Other notable directors left off the DGA list include Joel and Ethan Coen, whose “True Grit” received glowing reviews and has taken in $110 million at the U.S. box office. The two won in 2008 for “No Country for Old Men” and went on to receive both best picture and director Oscars. Danny Boyle, whose “Slumdog Millionaire” swept the awards races in 2009, was also absent from the nominations for his hiker drama “127 Hours.”
Fincher, 48, and “The Social Network” — the Aaron Sorkin-penned drama about the creation of Facebook — have been making an early sweep of the awards this season and the director is largely considered the favorite to win both at the DGA and at the Oscars. He’s been honored by the Los Angeles Film Critics Assn., the New York Film Critics Circle and the National Society of Film Critics.
“I am very grateful to the Directors Guild of America for recognizing ‘The Social Network’ and extremely proud of my collaborators for their hard work and talent,” Fincher said in a statement. “I’m honored to be included in a group of filmmakers I so admire.”
The nomination for Nolan, 40, for “Inception,” is his third.

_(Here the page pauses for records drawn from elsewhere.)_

Simulation summary

When Fe9O10 (P-1) is calculated with r2SCAN+U, the stabilisation energy of non-collinear magnetic order with respect to the lowest-energy collinear order is 0.0 meV per magnetic atom, the non-collinear energy gain ΔE at fixed cell and atomic positions is 1.4 meV per magnetic atom, the energy gain of noncoplanar order over the lowest coplanar or collinear state is 0.0 meV per magnetic atom, the stabilization energy of the most stable spin configuration found, collinear or not, relative to the trial's own configuration is 5.1 meV per magnetic atom, the net magnetisation per magnetic atom with non-collinear spins allowed is 0.00 μ_B and the μ₀M (noncollinearity allowed) is 0.00 T.
We ran r2SCAN on the (0 2 1) facet of Pb2RhNa (Cmcm) and found that its vacuum work function is 2.59 eV.
When Co4Fe5Ge (C2/m) is calculated with r2SCAN (remark: the crystal is unstable), the exothermicity of reaction with solid S is 1.069 eV per S atom.
We ran r2SCAN on NaSnF5 (C2/c) and found that its E_f is -2.83 eV atom⁻¹.
When SrCo2GeN (Cmcm) is calculated with r2SCAN, the E_f is -0.41 eV atom⁻¹.
When GaCo3Ge2 (P6/mmm) is calculated with r2SCAN, the B_0 is 145 GPa.
When ZnTiZrN (Cmcm) is calculated with r2SCAN, the magnetization M is 0.00 μB per atom.
We ran r2SCAN on the (1 0 3) facet of VZn2O4 (P4122) (remark: may be polar) and found that its E_surf is 1.06 J/m².
We ran r2SCAN, without spin-orbit coupling, over all directions on Cu2CdGeTe2S2 (C2) and found that its m_e* is 0.11 mₑ.
When CrScO3 (Pnma) is calculated with r2SCAN+U+rVV10, the magnetization M is 0.00 μB per atom.
We ran HSE06 on Sn2BaBr6 (P-31m) and found that its computed direct band gap is 3.40 eV and its computed electronic band gap E_g with SOC included is 3.31 eV.
We ran r2SCAN on the (100) surface of BaAl2SiS6 (P1) (remark: may be polar) and found that its E_surf is 0.60 J/m².
We ran PBEsol+DMFT at 600 K, paramagnetic on V3ZrO9 (C2) (double counting: following, bands: pbesol, kelvin: 600) and found that its PM-phase electronic gap within DMFT is 1.06 eV, its largest long-lived local moment along one axis in paramagnetic DMFT is 0.97 μ_B and its largest unscreened (instantaneous) local moment along one axis within DMFT is 1.61 μ_B.
When Cd2Zn2TeSe3 (C2) is calculated with r2SCAN+rVV10, the mass density is 5.62 g/cm³, the energy above the convex hull of competing phases is 25 meV per atom and the E_coh is 2.78 eV atom⁻¹.
When C14 Co2Mg is calculated with PBEsol+DMFT at 600 K with a fixed double counting, paramagnetic, the band gap of the paramagnetic state from DMFT is 0.0 eV, the mass enhancement m*/m from DFT+DMFT is 1.88, the DMFT Sommerfeld coefficient C_el/T per formula unit is 25.4 mJ/(mol K²), the largest unscreened (instantaneous) local moment along one axis within DMFT is 1.50 μ_B and the largest long-lived local moment along one axis in paramagnetic DMFT is 0.55 μ_B.
We ran r2SCAN on ordered FeGa0.2Al0.8 (P4/mmm) and found that its computed energy band gap is 0.00 eV.
We ran r2SCAN on Fe2TcAl (Fm-3m) and found that its E_f is -0.11 eV atom⁻¹.
We ran r2SCAN+rVV10 on the (1 0 -1) facet of Ni2TaTe3 (P21/m) (spin polarisation off) and found that its vacuum work function is 4.68 eV.
When Ga2Al4O9 (P-3c1) is calculated with r2SCAN, the E_f is -2.89 eV atom⁻¹.
We ran r2SCAN on Tb3Se4 (I-43d) and found that its mass density is 7.99 g/cm³, its energy above the convex hull of competing phases is 112 meV per atom and its density of states at the Fermi level is 0.66 per eV per atom.
When SbSeBr (Pnma) is calculated with the RPA on formation and cohesion (on r2SCAN's orbitals), the cohesive energy E_coh from ACFDT-RPA is 2.56 eV atom⁻¹ and the formation energy in the random phase approximation is -0.47 eV atom⁻¹.
We ran HSE06 on GaCdSbTe (Pmn21) and found that its computed energy band gap is 0.94 eV.
When Ga7Ni2Y2Ge (Amm2) is calculated with r2SCAN, the B_0 is 98 GPa.
We ran r2SCAN on RuTi3 (Immm) and found that its B_0 is 156 GPa.
We ran r2SCAN on TbMg2 (P63/mmc) (remark: 4f moments left out) and found that its magnetization M is 0.00 μB per atom.
When AlMg5Ca5KSi12O36 (C2) is calculated with r2SCAN, the B_0 is 123 GPa.
When Nb3S2 (I4/mmm) is calculated with r2SCAN+rVV10, the mass density is 6.61 g/cm³, the energy above the convex hull of competing phases is 69 meV per atom, the E_coh is 6.18 eV atom⁻¹ and the density of states at the Fermi level is 0.41 per eV per atom.
We ran HSE06 on K2HfO3 (P63/mcm) and found that its computed direct band gap is 5.77 eV.
When the (1 0 3) facet of Co3Ti2Sc (P4/mmm) is calculated with r2SCAN, the E_surf is 2.20 J/m².
We ran r2SCAN on Fe2Lu (P63/mmc) and found that its maximum local moment m_max is 2.55 μ_B, its magnetization is 0.94 T, its magnitude of the spin polarisation of the Fermi-level density of states is 63 % and its E(lowest non-FM order) − E(FM) is 28 meV per magnetic atom. Measurements on Fe2Lu (Fd-3m) find an ordered moment of 1.7 μB (for Fe, by neutron diffraction) and a saturation moment per atom of 0.967 μB.
When Mn5FeCo6 (Cmmm) is calculated with r2SCAN, the mass density is 8.15 g/cm³ and the E_coh is 4.22 eV atom⁻¹.
We ran r2SCAN on Pt3Fe (P-6m2) and found that its maximum local moment m_max is 3.25 μ_B, its magnetization is 0.76 T, its magnitude of the spin polarisation of the Fermi-level density of states is 7 % and its E(lowest non-FM order) − E(FM) is 20.9 meV per magnetic atom. When Pt3Fe (phase not stated) is measured, the ordered moment is 3.3 μB (for Fe). When Pt3Fe (disordered, Fm-3m) is measured, the saturation moment per atom is 1 μB (disordered by plastic deformation, 24.9 at.% Fe).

He was previously nominated for 2008’s “The Dark Knight” and 2001’s “Memento.” In a statement, Nolan said he was “thrilled” and called the nomination “an incredible honor.”
It is a first DGA feature film nomination for Aronofsky, 41, for “Black Swan,” a psychological thriller set in the world of ballet; Hooper, 38, for “The King’s Speech,” the story of King George VI’s struggle to overcome his stutter; and Russell, 52, for “The Fighter,” a boxing drama.
“I am really, really grateful,” Russell said by phone from his flight to New York. “You have no idea how emotional I am. I cried,” he said of receiving the news. “There are a lot of great filmmakers this year and it’s very humbling to be included. I feel like our film and myself are underdogs, so I was moved.” Fellow nominee Aronofsky was at one point set to direct “The Fighter.”
Getting the nomination from his peers for “Black Swan,” said Aronofsky, “means a lot. They are people who do the same thing I do and who understand what the daily grind is.”
Hooper too was thrilled. “It was such a wonderful surprise; you can’t take anything for granted,” he said.
Still, there were those left feeling a little disappointed. Martha Lauzen, executive director of the Center for the Study of Women in Television and Film at San Diego State University and author of the annual “Celluloid Ceiling” report about women in entertainment, wasn’t happy that the likes of Cholodenko and Granik failed to earn nominations, though she wasn’t really surprised either.
“After Bigelow’s very, very big year last year … a lot of people were writing about the ‘Bigelow Effect’ and would it boost the careers of women directors,” Lauzen said. “I was anticipating that her visibility and win and great success would give her own career a boost, but not the careers of other women.”
“The Hurt Locker,” she added, was in the DGA’s comfort zone. “It was a very testosterone-heavy kind of film. It was about war and men’s relationship to violence.” But Bigelow’s win last year, and the strength and critical praise for Cholodenko and Granik’s films, could go a long way toward boosting the perceptions of women who direct, Lauzen said.
Their absence from the DGA list doesn’t mean the two have no chance at an Oscar nomination. While the two organizations aligned exactly in their nominations last year, they have in recent years differed on one or two nominees.
The winner will be named at the 63rd annual DGA Awards dinner on Jan. 29.